Forum Discussion
Altera_Forum
Honored Contributor
12 years agoSo physically you have DDR registers in the FPGA, and when in SDR mode you ignore the data on the falling edge register? Then that is fine.
There are two main things that go into the requirement, the setup relationship and the -max external delay. So when I said there were three things to do the same thing, let's look at them for SDR 200MHz. 1) I say the external virtual clock is shifted 2.5ns and the clock driving the FPGA is not shifted. The setup relationship will come from a launch at 2.5ns and latch at 5ns, so 2.5ns. If the external -max delay is 1ns, then another 1ns is chewed up. (So basically the data can't be 1.5ns longer than the clock in the FPGA). 2) Now let's say we don't phase-shift the external clock but phase-shift the clock coming into the FPGA by 2.5ns.

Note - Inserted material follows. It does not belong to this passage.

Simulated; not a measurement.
{"formula": "BeSiN2", "space_group": "Pna2_1", "property": "the elastic constants, and the bulk, shear and Young's moduli", "method": {"name": "small strains, starting from the crystal as relaxed in LDA", "program": "our DFT code", "run_in": "LDA", "as_run": ["Our DFT code strained the relaxed crystal, in LDA."], "in_general": "The cell is strained slightly along each independent direction, its atoms are relaxed, and the elastic constants are read from the stresses, in the ground state's own method and magnetic order. The moduli are Hill's means for a dense polycrystal at 0 K. They say how a perfect crystal gives at first, and nothing of when it yields or breaks. Our DFT code, VASP or ABINIT gives the forces and stresses, and our own scripts fit the constants to them. Outside our DFT code they also relax the atoms, and they correct VASP's stress for its cutoff."}, "notes": ["Our DFT code strained the relaxed crystal, in LDA."], "values": {"bulk_modulus_in_GPa": 239, "shear_modulus_in_GPa": 181, "Young's_modulus_in_GPa": 434}, "structure": {"cell": {"a": 4.936, "b": 5.694, "c": 4.637}, "sites": [["Be", "4a", 0.0829, 0.1252, 0], ["Si", "4a", 0.086, 0.625, -0.0008], ["N", "4a", 0.0831, 0.1267, 0.3777], ["N", "4a", 0.0804, 0.6234, 0.3752]], "relaxed_in": "LDA", "starting_structure": "a measured one from the Crystallography Open Database"}, "notes_on_the_results": {"notes": ["Elastic constants in GPa (atoms relaxed under strains of about 1%, x along a and y in the plane of a and b): C₁₁ = 521, C₁₂ = 132, C₁₃ = 87.4, C₂₂ = 486, C₂₃ = 85.2, C₃₃ = 539, C₄₄ = 160, C₅₅ = 153, C₆₆ = 188.", "A polycrystal, by Hill's mean: bulk modulus 239 GPa, shear modulus 181 GPa, Young's modulus 434 GPa, Poisson's ratio 0.20."]}, "run_times": {"this_calculation": ["Our DFT code, LDA relaxation in a fixed cell for the elastic constants, 6 runs (16 atoms, 150 k-points): from 7 s (4 steps) to 17 s (5 steps) on 16 vCPUs, summing to 59 s."]}}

The launch will be at 0ns, the latch at 2.5ns, and again we have a 2.5ns setup relationship. 1ns of that is used up externally, and we have the same requirement on the FPGA. 3) Now let's say we don't phase shift anything. The launch is at 0ns and latch is at 5ns, for a 5ns setup relationship, but our external delay has been increased to 3.5ns, once again leaving 1.5ns for the FPGA to work with. So all three of these are the same. You mention that you're not using -waveform on the external virtual clock or the clock coming into the FPGA? If so, the setup relationship is 5ns and hold is 0ns. Let's pretend the external delays are 0ns for a moment. This is basically edge-aligned. For the FPGA to meet timing, it would need to add 2.5ns to the data path in order to get the most slack for setup and hold analysis. For example, if it added 2.5ns, it would have 2.5ns of setup slack and 2.5ns of hold slack. So this is edge-aligned. To make it say it's center-aligned, you can do one of the three things I mentioned.